Both Sex Addicts and People Seeking Serious Relationships Have Problems with Tinder
Whatever the founders’ intentions were, Tinder has undoubtedly become a hookup app. Few people use it with the intention of starting a serious relationship. In fact, 42% of users are already in a relationship and 30% are married.
While there isn’t necessarily anything wrong with meeting people for NSA relationships, some people are legitimately addicted to casual sex. A couple of weeks ago, Melkorka Licea of the New York Post wrote a very informative piece about the turmoil the app has created for young sex addicts, such as 27-year old Cindy from Bushwick.
“I’m super boy crazy, so it wasn’t surprising I got obsessed with Tinder really fast,” Cindy stated. “I get off on the high of matching with someone, meeting them and sleeping with them.”
While Tinder hookups are thrilling for Cindy, she also finds that they have worsened her sexual addiction. She feels a stronger longing for sex than ever, which can be very distressing.
Tinder hasn’t only plagued sex addicts in the United States. Rosin Burke, a young woman from Dublin, Ireland, says she gave up Tinder for Lent and found it was very difficult at the beginning. This forced her to confront her addiction.
“There was a part of me just counting down the days left (all 25 of them) until I could return to my beloved Tinder, but there was also a much more rational, sensible part of me that realised this was probably good for me and would benefit my character in the long run.”
I have personally spoken with two people in my own life that feel the same way. One of them was a devout Catholic and never realized they were prone to sexual addictions until they began experimenting with the dating app.

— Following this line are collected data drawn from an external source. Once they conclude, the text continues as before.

Calculated properties

We ran r2SCAN+rVV10 on tetragonal AgZn2AlTe4 [#121] and found that its shear modulus is 21 GPa and its Young's modulus is 55 GPa.
When BaAgCuAlSe4 [I-4] is calculated with r2SCAN+rVV10, the volume is 24.6 Å³ per atom.
When orthorhombic ordered Mg0.5Cd0.5Sb [#19] is calculated with r2SCAN+rVV10, the bulk modulus is 46 GPa.
We ran r2SCAN+rVV10 on trigonal BiIr2Te3 [#164] and found that its density is 10.84 g/cm³, its energy above competing phases is 71 meV/atom, its cohesive energy is 4.41 eV/atom and its states at Fermi level is 0.14 per eV per atom.
We ran r2SCAN+rVV10 on PtCuBe2 [Fm-3m] and found that its bulk modulus is 193 GPa.
When orthorhombic Sm3IrO7 [#19] (temperature: 300) is calculated with r2SCAN, the share of the heat-carrying phonons' scattering that is by four-phonon collisions at 300 K by the Boltzmann equation in r2SCAN is 5.7 % and the free path beyond which half of the heat is carried at 300 K by the Boltzmann equation in r2SCAN is 39.9 nm.
When tetragonal ScZrN2 [#131] is calculated with r2SCAN, the phonon-limited resistivity at 300 K along the best direction in r2SCAN, with any correction for spin-orbit coupling is 11.44 μΩ cm.
We ran r2SCANh on tetragonal Ge2Si [#96] and found that its static dielectric constant is 20.3.
We ran the Bethe-Salpeter equation (on r2SCAN's bands) on triclinic GeTe2S8O18F6 [#2] and found that its binding energy of the lowest singlet exciton by the Bethe-Salpeter equation is 1.482 eV, its height of the first bright exciton above the lowest singlet is 0.000 meV, its separation of the lowest singlet from the first that isn't dark is 0.000 meV, its total oscillator strength of the first bright exciton is 0.29 per nm³, its best-polarised oscillator strength of the first bright exciton is 0.9 per nm³ and its height of the lowest singlet exciton above the lowest triplet is 1645.6 meV.
When triclinic NaLaSn2(P2S6)2 [#1] is calculated with SCAN, the magnetic moment is 0.00 μB per atom.
We ran r2SCAN on rhombohedral Ti4NbN5 [#166] and found that its volume is 9.7 Å³ per atom.
We ran AMSET without the carriers' screening of phonons (r2SCAN's bands fitted to HSE06's, with spin-orbit coupling) on hexagonal CdI [#194] (temperature: 600, bands: hse06, carriers: holes, doping: 19) and found that its Seebeck coefficient with 10¹⁹ holes per cm³ at 600 K by AMSET is 410 μV/K, its peak power factor with holes at 600 K by AMSET is 3.6 μW/(cm K²), its peak power factor with holes at 600 K by AMSET along the best axis is 8.3 μW/(cm K²), its ratio of the best axis's peak power factor with holes at 600 K by AMSET to the worst axis's at that doping is 6.1 and its peak figure of merit with holes at 600 K for an assumed lattice is 0.19.
Experimentally, SrF2 (Fm-3m) has a volume of 16.26 Å³/atom (diffraction). When Ni2In-type SrF2 [#194] is calculated with r2SCAN+rVV10, the volume is 13.7 Å³ per atom.
When the (11-1) facet of monoclinic Cs2CdGeSe4 [#15] is calculated with r2SCAN+rVV10, the surface energy is 0.30 J/m².
When tetragonal K3CuO2 [#92] (temperature: 300) is calculated with Boltzmann equation in PET-MAD, on a structure that the potential relaxed and DFT didn't, the mean width of the phonons, as a share of their frequency, at 300 K by the Boltzmann equation in a learned potential is 11.70 %.
When orthorhombic K3WN3 [#63] is calculated with r2SCAN, the bulk modulus is 54 GPa.
Measurements on VPd2 (Immm) find a volume of 14.18 Å³/atom (diffraction). When orthorhombic VPd2 [#71] is calculated with r2SCAN, the volume is 14.4 Å³ per atom.
We ran HSE06 on Sr3Al2O6 [P21/c] and found that its volume is 15.3 Å³ per atom.
When tetragonal Li2MgThS4 [#121] is calculated with r2SCAN, the magnetic moment is 0.00 μB per atom.
When rhombohedral Bi4CoRh3Te4 [#146] (temperature: 600, bands: hse06, carriers: holes, doping: 19) is calculated with strained cells' levels (r2SCAN, without spin-orbit coupling), the holes' deformation potential is 2.1 eV.
We ran r2SCAN on the (111) facet of orthorhombic Ta2Nb6B [#63] and found that its surface energy is 2.44 J/m².
We ran r2SCAN+rVV10 on Si3O6S [Cmm2] and found that its bulk modulus is 29 GPa.
We ran r2SCAN on the (112) facet of tetragonal ThCu2Si2 [#139] and found that its surface energy is 1.50 J/m².
We ran PBEsol on tetragonal K2MgSb [#129] and found that its magnetic moment is 0.00 μB per atom.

Computed values

compound	space group	system	functional	remark	result
α-Al2O3	R-3c	Sn on Al's site, charge 0, spin 1/2, about C3 symmetry, nucleus: Al with 6 O at 1.82 to 1.99 Å, 3.19 Å from the atom with the most spin, mean of 3 alike	r²SCAN on HSE06 geometries	this charge is never the stable one	²⁷Al quadrupolar coupling constant -3.44 MHz; N↑ − N↓ in the atom's Voronoi cell 0.000 electrons
amorphous HfO2 film surface with an areal OH density of 6.7/nm²	-	reaction O-H* + HfCpCl3 → O-Hf(C5H5)Cl2* + HCl (HfCpCl3 = trichloro(cyclopentadienyl)hafnium) at a full inhibitor layer of (dimethylamino)trimethylsilane (bound by SiMe3(NMe2) + H* → SiC3H9* + C2H7N; 2.5 per nm²), 1.19 nm² of surface per supercell	rev-vdW-DF2//r²SCAN+rVV10	not checked against measurements; one patch of a glass that a learned potential made	reaction energy from the separated reactants to the separated products 0.29 eV
the aqueous conversion of [Pb(H3SiO4)(H2O)3]⁺ (distorted seesaw, singlet, ligand bound by 1 O, protonated at O ×3) to [Pb(H3SiO4)(H2O)2]⁺ (trigonal pyramidal, singlet, ligand bound by 1 O, protonated at O ×3)	-	balanced by liquid water; ligand, in any protonation state: silicate	r²SCAN-D4/SMD//B3LYP-D4 with no outer waters	not checked against measurements	ΔG°(25 °C) -1.1 kJ mol⁻¹
SiCl4* → SiCl3* + Cl* on Rh(211)	-	-	r²SCAN+rVV10//rev-vdW-DF2	the same calculation in rev-vdW-DF2 missed its lab check; the saddle is mainly another motion than the bond's breaking; the slab's lower magnetic state isn't used; further bonds break past the saddle	transition-state energy relative to the adsorbed reactant 0.09 eV; ETS − E(gas-phase reactant) -1.00 eV
wurtzite AlN	P63mc	B on Al's site next to a vacancy of N, in its lowest form at each charge	HSE06	not checked against measurements	variation in defect formation energy with Fermi level at the top of the valence band, charge state -1, isotropic volume change of -1.5% -68 meV; variation in defect formation energy with Fermi level at the top of the valence band, charge state -1, isotropic volume change of +1.5% 50 meV; E_form(ε_biax = -2%) − E_form(ε_biax = 0), (001) plane, q = -1, EF = EV 68 meV; E_form(ε_biax = +2%) − E_form(ε_biax = 0), (001) plane, q = -1, EF = EV -249 meV; ΔE_form (-1% strain, uniaxial stress ∥ [100], q = -1, EF at VBM, most stable orientation) 11 meV; ΔE_form (+1% strain, uniaxial stress ∥ [100], q = -1, EF at VBM, most stable orientation) -66 meV
SiN(CH3)2_ads + H_ads -> HN(CH3)2_ads + Si_ads on NiSi2(111) (Si-terminated)	-	-	rev-vdW-DF2	this method missed its lab check; the saddle is only one stage's, and another may be higher; DFT didn't follow the whole path	transition-state energy relative to the separately adsorbed reactants 0.93 eV
H interstitial near where Al2O3 meets the (0001) face of Al0.25Ga0.75N	-	amorphous Al2O3 side of interface 1, 2.4 Å in, Al0.25Ga0.75N Ga face (0001), bonds to 1 O when q = +1, to 3 Al when q = -1	HSE06	one site in one model	total spin moment in charge state -1 0.00 μ_B; d_min of the H atom (bond to Al, q = -1) 1.7 angstrom; net atomic charge on the H atom from IAO population analysis, charge state -1 -0.26 e
aqueous cleavage of the Si-N bond of Si(SiH3)(NH2)2-NHSiH3 (a cluster model of silicon-rich nitride) by acid hydrolysis with H3O⁺	-	plus 3 explicit H2O, etchant conc. 1 M, proceeding associatively	ωB97M-V/SMD//B3LYP-D4	this method missed its lab check; probably overstates the barrier, as another protonated group would leave first; ωB97M-V's Si-N barriers are far below those from measured etch rates	effective activation Gibbs energy at 25 °C (maximum rise above the lowest preceding minimum, reactants and off-path minima included) 65.7 kJ mol⁻¹; per-bond log10 TST rate (rate in s⁻¹) for 1 M etchant at T = 25 °C 1.3
Ir adatom on a free-standing 1T-SnS2 monolayer with a nearest-neighbour S divacancy across the layer, one vacancy in the top and one in the bottom face	-	adatom at its binding site	r²SCAN+rVV10	this method missed its lab check	distance from the sheet's mid-plane 0.79 angstrom
scission of surface-bound CH2C(CH2)N into surface-bound CH2CN and CH2 on Cu(111)	-	-	RPBE//rev-vdW-DF2	not checked against measurements	reaction energy at infinite separation of the adsorbed species 0.62 eV
carborundum	P6_3mc	Na interstitial at the C-core 30° basal Shockley partial dislocation, 4H polytype, Burgers vector 1/3⟨1-100⟩, line along ⟨11-20⟩, glide plane (0001), core structure: glide set, with its core atoms paired along the line, one defect per 12.3 Å of line	HSE06 on r²SCAN geometries	the same calculation in r2SCAN missed its lab check in Si	Eb to the dislocation (Eb > 0 attractive), EF − E_VBM = 0.46 eV 3.17 eV; Eb to the dislocation (Eb > 0 attractive), EF − E_VBM = 2.39 eV 3.39 eV
a regular Al-O bond near the interface of amorphous ZrO2 on amorphous Al2O3	-	1.0 Å into the amorphous Al2O3 from interface 1, total charge 0, reaction: among the atoms of Al-O + HF, a step that breaks Zr-F, Zr-F, O-Al, O-H and Al-O and forms O-H, Al-F and Al-F	r²SCAN	one path at one site in one model; a more direct path may be much lower; an end point may not be fully relaxed; not checked against measurements	forward barrier height 1.42 eV; Ea,rev 1.59 eV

Calculations on tetragonal Fe3Sn [I4/mmm, no. 139] with DFT-r2SCAN yield a field gradient Vzz (Sn) of 0.70 ×10²¹ V/m² and a field gradient's asymmetry (Sn) of 0.00.
With DFT-r2SCAN, we obtain for MgPt7Ge2 [I4/mmm] a states at the Fermi level of 0.49 per eV per atom.
With DFT-r2SCAN, we obtain for tetragonal Sn2TiV5 [P-4m2, no. 115] a states at Fermi level with spin-orbit coupling of 0.54 per eV per atom.
With r2SCAN+U, we obtain for rhombohedral CrMoO6V2 [R3, no. 146] an electron mass (along c) of 42 m_e.
With DFT-r2SCAN, we obtain for tetragonal F6K2LiRu [I4/mmm, no. 139] a distance to the next valence band of its spin of 0.00 eV.
With DFT-r2SCAN, we obtain for monoclinic PdPuS3Sr [P21/m, no. 11] a magnetisation of 0.37 T and a spin polarisation at Fermi level of 87 %.
With DFT-r2SCAN, we obtain for orthorhombic O4Pb2Pt [Pbam, no. 55] a mean electron effective mass of 0.35 m_e.
With r2SCAN+rVV10 shifted to the HSE06 gap, we obtain for orthorhombic ClPaS2 [Cmcm, no. 63] a refractive index at 589 nm (along a) of 3.43, a refractive index at 589 nm (along b) of 2.83 and a refractive index at 589 nm (along c) of 3.69.
With DFT-r2SCAN, we obtain for cubic CuSe4Ti2 [Fd-3m, no. 227] a colour CIELAB (L*) of 69, a colour CIELAB (a*) of -6, a colour CIELAB (b*) of 14 and a colour CIELAB (C*) of 16.
Calculations on Sr2HfSnO6 [P21/c] with DFT-r2SCAN yield a mean electron effective mass of 0.41 m_e.
With DFT-r2SCAN, we obtain for trigonal FrGaO8S2 [P-3, no. 147] a field gradient Vzz (Fr) of 4.96 ×10²¹ V/m², a field gradient's asymmetry (Fr) of 0.00, a field gradient Vzz (Ga) of 0.016 ×10²¹ V/m², a field gradient's asymmetry (Ga) of 0.00, a quadrupole coupling size (Ga) of 0.066 MHz and a highest NQR line (Ga) of 0.033 MHz.
With r2SCAN+rVV10 shifted to the HSE06 gap, we obtain for Rb3Sc2TiTe6 [C2/m] a refractive index at 589 nm (perpendicular to the ab plane) of 2.68, a refractive index at 589 nm (at 13° from b) of 3.26 and a refractive index at 589 nm (at 13° from a) of 3.31.
Calculations on tetragonal MgPdPt6 [P4/mmm, no. 123] with DFT-r2SCAN yield a states at Fermi level with spin-orbit coupling of 1.15 per eV per atom.
With r2SCAN shifted to the HSE06 gap, we obtain for Zn2GeSe4 [I-42m] a refractive index at long wavelengths of 2.57, an electronic permittivity of 6.61, a refractive index at 589 nm of 2.80, a birefringence at long wavelengths of 0.014, a birefringence at 589 nm of 0.001 and an onset of direct absorption at 1 per μm of 2.59 eV.
Calculations on monoclinic BaEu2F8 [C2/m, no. 12] with DFT-r2SCAN yield an electrons per atom (filled shells, F 2p) of 5.6 and a band centre from the valence band top (filled shells, F 2p) of -2.54 eV.
With r2SCAN+U, we obtain for orthorhombic MgMoO4Zn [Imma, no. 74] a mean Bader charge (Mg) of 1.75 e, a mean Bader charge (Zn) of 1.34 e, a mean Bader charge (Mo) of 2.31 e and a mean Bader charge (O) of -1.35 e.
With DFT-r2SCAN, we obtain for tetragonal RhSn5Sr [P4/mmm, no. 123] a colour CIELAB (L*) of 83, a colour CIELAB (a*) of -1, a colour CIELAB (b*) of 0.00 and a colour CIELAB (C*) of 1.
Calculations on YSc2Cu2Ga2 [R-3m] with DFT-r2SCAN yield an electrons per atom (filled shells, Y 4d) of 1.9, a band centre from the Fermi level (filled shells, Y 4d) of -2.28 eV, an electrons per atom (filled shells, Sc 3d) of 1.9, a band centre from the Fermi level (filled shells, Sc 3d) of -1.58 eV, an electrons per atom (filled shells, Cu 3d) of 9.7 and a band centre from the Fermi level (filled shells, Cu 3d) of -3.28 eV.
Calculations on cubic FeMnTi2 [Fm-3m, no. 225] with DFT-r2SCAN yield a mean Bader basin volume (Ti) of 10.7 Å³, a mean Bader basin volume (Mn) of 17.2 Å³ and a mean Bader basin volume (Fe) of 17.6 Å³.
With DFT-r2SCAN, we obtain for tetragonal CdGa4MgS8 [P-4, no. 81] an energy above hull of 4 meV/atom, a cohesive energy of 3.66 eV/atom and a density of 3.53 g/cm³.
With DFT-r2SCAN, we obtain for rhombohedral P2SrZr [R-3m, no. 166] an electrons per atom (filled shells, Zr 4d) of 2.7, an electrons per atom (filled shells, P 3p) of 4.3 and a band centre from the Fermi level (filled shells, P 3p) of -2.29 eV.
Calculations on monoclinic C13H11N [P21, no. 4] with r2SCAN+rVV10 yield a computed band gap of 3.14 eV.
With DFT-HSE06, we obtain for Zn3(VO)2(PO4)4 [Fmm2] a computed band gap of 3.10 eV.
With DFT-r2SCAN, we obtain for Ba2Al3Ge [Pmm2] a mean Bader charge (Ba) of 1.21 e, a mean Bader charge (Al) of -0.11 e and a mean Bader charge (Ge) of -2.09 e.
With DFT-r2SCAN, we obtain for the 99Ru Mössbauer spectrum of TaRu3 [I4/mmm] a mean isomer shift against Ru metal of 0.02 mm/s.
With DFT-r2SCAN, we obtain for tetragonal AgAu2Zn2 [P4/mbm, no. 127] an elastic constant (C11) of 141 GPa, an elastic constant (C12) of 103 GPa, an elastic constant (C13) of 108 GPa, an elastic constant (C33) of 170 GPa, an elastic constant (C44) of 47.3 GPa and an elastic constant (C66) of 20.4 GPa.
With DFT-r2SCAN, we obtain for tetragonal AlGe4Sr2Zn3 [P-4m2, no. 115] an interband ε2 (3 eV) of 23 and an interband ε2 (5 eV) of 7.2.
Calculations on Cu3SF2 [Imm2] with DFT-r2SCAN yield a permittivity at 633 nm (ε1) of 4.2 and a permittivity at 633 nm (ε2) of 3.3.
With DFT-r2SCAN, we obtain for orthorhombic Br2CuLi4N [Immm, no. 71] a quadrupole coupling size (Cu) of 55.4 MHz, a highest NQR line (Cu) of 27.8 MHz, a field gradient Vzz (N) of 3.15 ×10²¹ V/m², a field gradient's asymmetry (N) of 0.22, a quadrupole coupling size (N) of 1.56 MHz and a highest NQR line (N) of 1.25 MHz.
Calculations on C4H10Bi [P21/c] with r2SCAN+rVV10 yield an electron mass (at 2° from c) of 0.72 m_e, an electron mass (along b) of 1.3 m_e and an electron mass (at 2° from the normal to the bc plane) of 12 m_e.
With DFT-r2SCAN, we obtain for hexagonal FeSn2Ta6 [P-62m, no. 189] an electrons per atom (filled shells, Ta 5d) of 4.1, a band centre from the Fermi level (filled shells, Ta 5d) of -2.31 eV, an electrons per atom (filled shells, Fe 3d) of 6.8, a band centre from the Fermi level (filled shells, Fe 3d) of -2.32 eV, an electrons per atom (filled shells, Sn 5s) of 1.2 and a band centre from the Fermi level (filled shells, Sn 5s) of -8.80 eV.
With r2SCAN+rVV10, we obtain for phosphammite (H9N2O4P) an electrons per atom (filled shells, O 2p) of 5.1 and a band centre from the valence band top (filled shells, O 2p) of -2.29 eV.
{"formula": "Mg2ZnO3", "sg": "Immm, No. 71", "case": "(010) in-plane biaxial strain of -1.6%", "xc": "GGA-PBEsol", "computed smallest direct gap [eV]": 3.613}
{"formula": "SrAu2O4", "sg": "I4_1/a, No. 88", "xc": "HSE06@PBE", "computed smallest direct gap [eV]": 3.386}
{"formula": "LiTaO3", "sg": "R3c, No. 161", "case": "under 12 GPa pressure", "xc": "GLLB-SC", "computed smallest direct gap [eV]": 6.779, "observed": "LiTaO3 (R3c) at ambient pressure: smallest direct gap 4.9 eV (298 K)"}
{"formula": "Ge5SiP6", "sg": "Cm", "case": "+1.2% uniaxial strain along [100]", "xc": "PBE+D3(BJ)", "computed smallest direct gap [eV]": 0.506}
{"formula": "ordered W0.25Mo0.75Se2", "sg": "Imm2, No. 44", "xc": "GFN1-xTB (tight binding)", "computed smallest direct gap [eV]": 1.375}
{"formula": "Ba3Si6N4O9", "sg": "P3, No. 143", "case": "(0001) in-plane biaxial strain of +1.5%", "xc": "GGA-PBEsol", "computed smallest direct gap [eV]": 4.537}
{"formula": "CsLuS2O8", "sg": "C2/m", "xc": "GGA-PBE", "computed smallest direct gap [eV]": 5.627}
{"formula": "Sn2HfS6", "sg": "P-3m1, No. 164", "xc": "HSE06@PBE", "computed smallest direct gap [eV]": 2.484}
{"formula": "HfZr3O8", "sg": "C2/m", "case": "-4.5% uniaxial strain along [010], other dimensions held", "xc": "BLYP", "computed smallest direct gap [eV]": 3.743}
{"formula": "In3GaP4", "sg": "Cm", "xc": "GGA-PBE", "computed smallest direct gap [eV]": 0.519, "observed": "In0.75Ga0.25P (P63mc): band gap 1.6 eV (nanostructure, 10 K, photoluminescence assigned to band-to-band emission)"}
{"formula": "Sc2AlN3", "sg": "P-3m1", "xc": "HSE", "computed smallest direct gap [eV]": 3.027}
{"formula": "Ag2LiCl2Br", "sg": "P3m1, No. 156", "case": "(0001) in-plane biaxial strain of +3%", "xc": "revPBE", "computed smallest direct gap [eV]": 1.928}
{"formula": "ordered Si0.5Ge0.5O2", "sg": "Cmmm, No. 65", "xc": "PBEsol0", "computed smallest direct gap [eV]": 5.816}
{"formula": "polar orthorhombic ZrO2", "case": "+2.4% strain along [001], no Poisson relaxation", "xc": "GGA-PBEsol", "computed smallest direct gap [eV]": 3.847, "observed": "unstrained ZrO2 (monoclinic, P21/c): smallest direct gap 5.3 eV (electron energy loss spectroscopy)"}
{"formula": "LiInHf2O6", "sg": "Pmm2, No. 25", "xc": "rev-vdW-DF2", "computed smallest direct gap [eV]": 2.296}
{"formula": "rutile SnO2", "sg": "P4_2/mnm, No. 136", "xc": "GGA-PBEsol", "computed smallest direct gap [eV]": 1.165, "observed": "band gap 3.6 eV (tetragonal)"}
{"formula": "InGaSSe", "case": "sheet", "xc": "HSE06@PBE", "computed smallest direct gap [eV]": 2.193}
{"formula": "cubic CsPbCl3", "case": "(001)-plane biaxial strain: +1.6%, cell clamped out of plane", "xc": "HSE06@PBE", "computed smallest direct gap [eV]": 2.886}
{"formula": "Pb2ZrSnO6", "sg": "I4/m, No. 87", "xc": "HSE06@PBE", "computed smallest direct gap [eV]": 3.496}
{"formula": "PbSc2B2O7", "sg": "R32, No. 155", "case": "+2% [0001] uniaxial strain", "xc": "HSE", "computed smallest direct gap [eV]": 5.667}
{"formula": "ordered inverse spinel Mg2TiO4", "case": "(001) in-plane biaxial strain of -3%", "xc": "AM05", "computed smallest direct gap [eV]": 3.483}
{"formula": "Pb2TiSnO6", "sg": "P4mm", "case": "-0.5% uniaxial strain along [001]", "xc": "GGA-PBEsol", "computed smallest direct gap [eV]": 2.020}
{"formula": "ordered WSe0.75Te1.25", "sg": "P3m1, No. 156", "xc": "rev-vdW-DF2", "computed smallest direct gap [eV]": 0.896}
{"formula": "Sr3ZrHfTiO9", "sg": "Amm2, No. 38", "case": "under 6 GPa pressure", "xc": "DFT-LDA", "computed smallest direct gap [eV]": 2.886}
{"formula": "WMo2S6", "case": "sheet", "xc": "revPBE", "computed smallest direct gap [eV]": 1.699}
{"formula": "Rb2LiInCl6", "sg": "P4/mmm, No. 123", "case": "same cell size and shape as Cs2LiInCl6", "xc": "HSE06@PBE", "computed smallest direct gap [eV]": 2.773}
{"formula": "rhombohedral Bi2Se3", "xc": "DFT-LDA", "remark": "doubtful: the gap is so narrow that the bands may be crossed or inverted", "computed smallest direct gap [eV]": 0.019, "observed": "band gap 0.3 eV (298 K)"}
{"formula": "Hf3SnO8", "sg": "P2/m, No. 10", "case": "under 3 GPa pressure", "xc": "GGA-PBE", "computed smallest direct gap [eV]": 3.090}
{"formula": "spinel Sn3N4", "sg": "Fd-3m, No. 227", "case": "under 9 GPa pressure", "xc": "r²SCAN", "computed smallest direct gap [eV]": 1.367, "observed": "Sn3N4 (γ, spinel, Fd-3m) at ambient pressure: band gap 1.6 eV (direct, approximate)"}
{"formula": "BN", "sg": "Fmm2, No. 42", "case": "-1% [010] uniaxial strain", "xc": "GFN1-xTB (tight binding)", "computed smallest direct gap [eV]": 3.843, "observed": "BN (hexagonal (layered), P63/mmc): smallest direct gap 6.42 eV (film, 300 K, photocurrent excitation spectroscopy)"}
{"formula": "Pb2OS", "sg": "P-4m2", "case": "on the lattice of Sn2OS", "xc": "r²SCAN+rVV10", "computed smallest direct gap [eV]": 0.185}
{"formula": "ordered AlP0.5Sb0.5", "sg": "R3m, No. 160", "case": "(0001) in-plane biaxial strain of -0.5%", "xc": "GW (G₀W₀@PBE)", "computed smallest direct gap [eV]": 1.166}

As problematic as Tinder can be for people with sexual addictions, it is just as bad for people seeking long-term relationships, just for a different reason. My friend Allison manages a dating blog and recently wrote a post for men trying to find a girlfriend online.
Allison states that neither men seeking a serious relationship rarely have good luck on Tinder.
“Part of the problem with Tinder for relationship-minded singles is obviously its reputation as a hookup site, but it goes deeper than that,” Allison states. “Tinder doesn’t have profile fields to easily tell what people are looking for. Since most people don’t specify their relationship goals in their profiles, it’s virtually impossible to tell who wants a relationship and who just wants to meet for a quickie.”
Traditional Dating Sites Tend to Work Better
Dating apps like Tinder have primarily been used for hookups. For people struggling to overcome sexual addictions, it can be like an alcoholic working as a bartender.
They can be equally frustrating for people like my friend’s sister, who want a long-term, monogamous relationship.